Is it possible to get the gradient w.r.t. a subset of coordinates by indexing the parameter vector ?

For example, I was hoping that the code below would give me the gradients w.r.t. the first 2 coordinates of “x” instead of the whole “x” vector, but it gives me:

*** RuntimeError: differentiated input is unreachable

which tells me (correct me if I am wrong) that the indexing is returning a copy of the variable instead of a reference.

import torch
from torch.autograd import Variable

x = Variable(torch.randn(1,5), requires_grad = True)
y = Variable(torch.zeros(1))

loss = 0.5*((x - y)**2).sum()

# Runtime Error occurs here
grad = torch.autograd.grad(loss, x[0,:2], create_graph=True)[0]

if you are doing this for efficiency reasons, then dont. the way the autograd works, it will end up computing the full gradient for x anyways. Instead, get gradient wrt x, and narrow down to the first two elements.

Coming to the specific error, I’ll get back to you on this tomorrow.

That makes sense! Thanks for your reply.

So, is there currently a way to efficiently compute the gradients for some coordinates only ? I was thinking of using Pytorch for coordinate descent algorithms.

On another note, when you said that the full gradient is computed anyways, does that mean that when I apply operations on a Variable (with requires_grad=True) the gradient gets computed as well ? doesn’t it get computed when I call .backwards() ? or when I run torch.autograd.grad on the full input Variable?

Cheers!

On another note, when you said that the full gradient is computed anyways, does that mean that when I apply operations on a Variable (with requires_grad=True) the gradient gets computed as well ?

I meant it’s computed during backward() and then the co-ordinates you request are narrowed down. (rather than computing only the co-ordinates you desire).

1 Like

about your original error message.
it is expected.

x[0, :2] is unreachable from the original graph. every time you do indexing on x you get a new Variable
with history independent of all other indexing ops.

One way to keep your use-case efficient, and make this work is:

first index x, and then compute the loss only on those two elements.

For example:

x_ = x[0, :2]
loss = 0.5*((x_ - y) **2).sum()
grad = torch.autograd.grad(loss, x_, create_graph=True)[0]
2 Likes

I have a similar question. I have two sets of parameters, and I would like to do something like co-ordinate descent.

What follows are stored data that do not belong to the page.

compound & functional & remark & theoretical bandgap without tail states [eV] \\
\hline
a-Ge–Te–Se (26 at.% Ge, 59.9 at.% Te and 14.1 at.% Se) & HSE06 & a learned potential made the glass & 1.36 \\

First-principles data

Crystal, Case, Theory, Remark, Result
InGaZnO4 in the amorphous phase, "O atom (bonded to 1 In and 2 Ga at 1.84 to 2.24 Å), quenched structure 3, no defects", HSE06 on r²SCAN geometries, such values missed their lab check; a learned potential made the glass, ¹⁷O QCC (C_Q) 4.32 MHz
amorphous In-Ga-O with In:Ga = 3:1, "O atom (bonded to 3 In and 1 Ga at 1.83 to 2.38 Å), quenched structure 2, no defects", DFT-r2SCAN, such values missed their lab check; a learned potential made the glass, ¹⁷O QCC (C_Q) -2.55 MHz; EFG tensor asymmetry 0.42
Ga2O3 in the amorphous phase, "O atom (bonded to 3 Ga; 1.73 Å from the defect) at interstitial H (charge +1; as a hydroxyl; nearest metals Ga at 2.4 Å, Ga at 2.5 Å, Ga at 2.5 Å, Ga at 2.7 Å and Ga at 2.8 Å)", LAK on r²SCAN geometries, such values missed their lab check; a learned potential made the glass, ¹⁷O QCC (C_Q) 5.05 MHz
amorphous In-Ga-Zn oxide (In:Ga:Zn = 1:1:2), "O atom (bonded to 1 In, 1 Ga and 1 Zn; 3.78 Å from the defect) at interstitial H (charge -1; as a hydroxyl; nearest metals Ga at 2.4 Å, In at 2.6 Å, Zn at 2.9 Å, Ga at 3.1 Å and Ga at 3.3 Å)", DFT-r2SCAN, "such values missed their lab check; a learned potential made the glass; metals trap two of the electrons, and in HSE06 such forms are almost never as stable as charge +1; includes a lasting rearrangement of the glass", ¹⁷O QCC (C_Q) 4.53 MHz; EFG tensor asymmetry 0.20
amorphous In-Ga-Zn-O (In:Ga:Zn = 1:3:2), "O atom (bonded to 1 Ga and 3 Zn; to 1 Ga and 2 Zn without the defect; 2.70 Å from the defect) at an O vacancy holding one H (charge +1; as H on metal; the missing O was bonded to 1 In, 1 Ga and 1 Zn; nearest metals Zn at 1.7 Å, Ga at 2.0 Å, In at 2.6 Å, Ga at 3.1 Å and Ga at 3.2 Å)", LAK on r²SCAN geometries, "such values missed their lab check; a learned potential made the glass; the sign means little, as η is near 1", ¹⁷O QCC (C_Q) 3.38 MHz
amorphous In-Ga-Zn-O (In:Ga:Zn = 5:1:6), "O atom (bonded to 3 In and 1 Zn; 3.23 Å from the defect) at interstitial H (charge -1; as a hydroxyl; nearest metals In at 2.6 Å, In at 2.7 Å, In at 2.7 Å, Zn at 2.8 Å and Ga at 2.9 Å)", LAK on r²SCAN geometries, "such values missed their lab check; a learned potential made the glass; metals trap two of the electrons, and in HSE06 such forms are almost never as stable as charge +1; includes a lasting rearrangement of the glass", ¹⁷O QCC (C_Q) -2.33 MHz
amorphous In-Ga-Zn-O (In:Ga:Zn = 5:1:3), "O atom (bonded to 2 In, 1 Ga and 1 Zn; 2.83 Å from the defect) at interstitial H (charge -1; as a hydroxyl; nearest metals Ga at 2.4 Å, In at 2.4 Å, In at 2.7 Å, Ga at 2.9 Å and In at 2.9 Å)", DFT-r2SCAN, "such values missed their lab check; a learned potential made the glass; the structure isn't a minimum in HSE06; metals trap two of the electrons, and in HSE06 such forms are almost never as stable as charge +1; includes a lasting rearrangement of the glass", ¹⁷O QCC (C_Q) 4.09 MHz; EFG tensor asymmetry 0.20
amorphous In-Zn-O with In:Zn = 5:1, "O atom (bonded to 3 In and 1 Zn at 1.97 to 2.29 Å), quenched structure 2, no defects", DFT-r2SCAN, such values missed their lab check; a learned potential made the glass, ¹⁷O QCC (C_Q) 1.98 MHz; EFG tensor asymmetry 0.52
amorphous In-Ga-O with In:Ga = 1:1, "O atom (bonded to 1 In and 3 Ga; 2.99 Å from the defect) at interstitial H (charge +1; as a hydroxyl; nearest metals Ga at 2.4 Å, In at 2.6 Å, In at 2.6 Å, In at 2.9 Å and In at 3.2 Å)", DFT-r2SCAN, such values missed their lab check; a learned potential made the glass, ¹⁷O QCC (C_Q) -2.22 MHz; EFG tensor asymmetry 0.62
amorphous In-Ga-Zn oxide (In:Ga:Zn = 3:1:2), "O atom (bonded to 2 In and 2 Zn at 1.98 to 2.17 Å), defect-free, quenched sample 3", DFT-r2SCAN, such values missed their lab check; a learned potential made the glass, ¹⁷O QCC (C_Q) -2.80 MHz; EFG tensor asymmetry 0.38
amorphous In-Ga-Zn-O (In:Ga:Zn = 2:1:1), "O atom (bonded to 1 In, 2 Ga and 1 Zn; 3.09 Å from the defect) at interstitial H (charge +1; as a hydroxyl; nearest metals Zn at 2.3 Å, Zn at 2.3 Å, In at 2.6 Å, Ga at 2.8 Å and In at 3.0 Å)", DFT-r2SCAN, such values missed their lab check; a learned potential made the glass, ¹⁷O QCC (C_Q) -3.30 MHz; EFG tensor asymmetry 0.63
amorphous In-Ga-Zn-O (In:Ga:Zn = 2:1:2), "O atom (bonded to 1 In, 1 Ga and 2 Zn; 2.86 Å from the defect) at an O vacancy holding one H (charge -1; as H on metal; the missing O was bonded to 1 In, 1 Ga and 1 Zn; nearest metals Ga at 1.8 Å, Zn at 2.0 Å, In at 2.5 Å, Zn at 3.0 Å and Zn at 3.3 Å)", DFT-r2SCAN, "such values missed their lab check; a learned potential made the glass; it may ionize in a larger cell; metals trap two of the electrons, and in HSE06 such forms are almost never as stable as charge +1; includes a lasting rearrangement of the glass", ¹⁷O QCC (C_Q) -2.90 MHz; EFG tensor asymmetry 0.81
amorphous In-Ga-Zn-O (In:Ga:Zn = 1:3:6), "O atom (bonded to 1 Ga and 3 Zn; 2.88 Å from the defect) at interstitial H (charge -1; as a hydroxyl; nearest metals Zn at 2.3 Å, Zn at 2.4 Å, Ga at 2.4 Å, Zn at 2.7 Å and Zn at 2.9 Å)", HSE06 on r²SCAN geometries, "such values missed their lab check; a learned potential made the glass; metals trap two of the electrons, and in HSE06 such forms are almost never as stable as charge +1", ¹⁷O QCC (C_Q) 3.00 MHz
amorphous In-Ga-O with In:Ga = 2:1, "O atom (bonded to 2 In and 1 Ga; 3.15 Å from the defect) at interstitial H (charge -1; as H on metal; nearest metals In at 1.9 Å, In at 1.9 Å, In at 2.8 Å, In at 3.0 Å and In at 3.3 Å)", HSE06 on r²SCAN geometries, such values missed their lab check; a learned potential made the glass; usually not the lowest form at this charge; includes a lasting rearrangement of the glass, ¹⁷O QCC (C_Q) 5.30 MHz
amorphous In-Ga-Zn-O (In:Ga:Zn = 3:1:1), "O atom (bonded to 3 In and 1 Zn; 2.96 Å from the defect) at an O vacancy (charge +2; the missing O was bonded to 2 In and 1 Zn; nearest metals In at 2.6 Å, In at 2.6 Å, Zn at 2.9 Å, Ga at 3.1 Å and In at 3.5 Å)", LAK on r²SCAN geometries, such values missed their lab check; a learned potential made the glass; includes a lasting rearrangement of the glass, ¹⁷O QCC (C_Q) -2.87 MHz
amorphous Ga-Zn-O with Ga:Zn = 1:1, "O atom (bonded to 1 Ga and 2 Zn; 3.55 Å from the defect) at interstitial H (charge -1; as a hydroxyl; nearest metals Ga at 2.3 Å, Zn at 2.5 Å, Zn at 2.8 Å, Zn at 2.9 Å and Zn at 3.0 Å)", DFT-r2SCAN, "such values missed their lab check; a learned potential made the glass; metals trap two of the electrons, and in HSE06 such forms are almost never as stable as charge +1; includes a lasting rearrangement of the glass", ¹⁷O QCC (C_Q) 4.17 MHz; EFG tensor asymmetry 0.82
amorphous In-Ga-Zn-O (In:Ga:Zn = 2:2:1), "O atom (bonded to 1 In, 1 Ga and 1 Zn at 1.82 to 2.24 Å), quenched structure 1, no defects", DFT-r2SCAN, such values missed their lab check; a learned potential made the glass, ¹⁷O QCC (C_Q) 6.45 MHz; EFG tensor asymmetry 0.36
amorphous In-Ga-Zn-O (In:Ga:Zn = 4:1:1), "O atom (bonded to 4 In; 2.95 Å from the defect) at an O vacancy holding one H (charge -1; as H on metal; the missing O was bonded to 3 In and 1 Zn; nearest metals Zn at 1.6 Å, In at 2.1 Å, In at 2.2 Å, In at 3.6 Å and In at 3.7 Å)", HSE06 on r²SCAN geometries, "such values missed their lab check; a learned potential made the glass; it may ionize in a larger cell; metals trap two of the electrons, and in HSE06 such forms are almost never as stable as charge +1; includes a lasting rearrangement of the glass", ¹⁷O QCC (C_Q) -1.68 MHz
amorphous In-Ga-Zn-O (In:Ga:Zn = 1:1:4), "O atom (bonded to 1 Ga and 2 Zn; to 1 In, 1 Ga and 2 Zn without the defect; 2.44 Å from the defect) at an O vacancy (charge +2; the missing O was bonded to 4 Zn; nearest metals Zn at 2.0 Å, Zn at 2.1 Å, Zn at 2.2 Å, Zn at 2.8 Å and Zn at 3.3 Å)", DFT-r2SCAN, such values missed their lab check; a learned potential made the glass, ¹⁷O QCC (C_Q) 3.97 MHz; EFG tensor asymmetry 0.15
amorphous In-Zn oxide (In:Zn = 1:3), "O atom (bonded to 2 In and 2 Zn at 1.95 to 2.08 Å), defect-free, quenched sample 3", DFT-r2SCAN, such values missed their lab check; a learned potential made the glass, ¹⁷O QCC (C_Q) 3.53 MHz; EFG tensor asymmetry 0.59
amorphous In-Ga-Zn-O (In:Ga:Zn = 10:1:1), "O atom (bonded to 3 In and 1 Ga; 3.69 Å from the defect) at an O vacancy (charge 0; the missing O was bonded to 2 In and 1 Ga; nearest metals In at 1.7 Å, In at 1.8 Å, Ga at 2.2 Å, In at 3.6 Å and Zn at 3.8 Å)", DFT-r2SCAN, such values missed their lab check; a learned potential made the glass; it may ionize in a larger cell, ¹⁷O QCC (C_Q) -2.01 MHz; EFG tensor asymmetry 0.72
amorphous In-Zn-O with In:Zn = 1:5, "O atom (bonded to 1 In and 3 Zn; 3.91 Å from the defect) at interstitial H (charge -1; as a hydroxyl; nearest metals Zn at 2.3 Å, Zn at 2.3 Å, In at 2.5 Å, Zn at 2.6 Å and Zn at 2.6 Å)", LAK on r²SCAN geometries, "such values missed their lab check; a learned potential made the glass; it may ionize in a larger cell; metals trap two of the electrons, and in HSE06 such forms are almost never as stable as charge +1; includes a lasting rearrangement of the glass; the sign means little, as η is near 1", ¹⁷O QCC (C_Q) -1.32 MHz
amorphous In-Ga-Zn oxide (In:Ga:Zn = 4:2:3), "O atom (bonded to 3 In and 1 Ga at 1.86 to 2.28 Å), defect-free, quenched sample 4", LAK on r²SCAN geometries, such values missed their lab check; a learned potential made the glass, ¹⁷O QCC (C_Q) 2.52 MHz
amorphous In-Ga-Zn-O (In:Ga:Zn = 1:4:1), "O atom (bonded to 1 In, 1 Ga and 1 Zn at 1.84 to 2.01 Å), quenched structure 1, no defects", HSE06 on r²SCAN geometries, such values missed their lab check; a learned potential made the glass, ¹⁷O QCC (C_Q) 5.61 MHz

x = Variable(torch.randn(10, 20), requires_grad=False)  # data
u = Variable(torch.randn(10, 5), requires_grad=True)  # param set 1
v = Variable(torch.randn(5, 20), requires_grad=True)  # param set 2

opt_u = optim.Adagrad([u])
opt_v = optim.Adagrad([v])

for i in range(10):

    opt_u.zero_grad()
    loss = -torch.sum(x * (u @ v))
    loss.backward()  # gives me grads w.r.t  u and v. I need only grads w.r.t  'u'
    opt_u.step()  # update only param set 1 (u), keeping set 2 fixed.

    opt_v.zero_grad()
    loss = -torch.sum(x * (u @ v))
    loss.backward()  # gives me grads w.r.t  u and v. I need only grads w.r.t 'v'
    opt_v.step()  # update only param set 2 (v), keeping set 1 fixed.

I would like pytorch to avoid computing gradients w.r.t some leafs.
Is it possible? If yes, will it provide any speed improvements?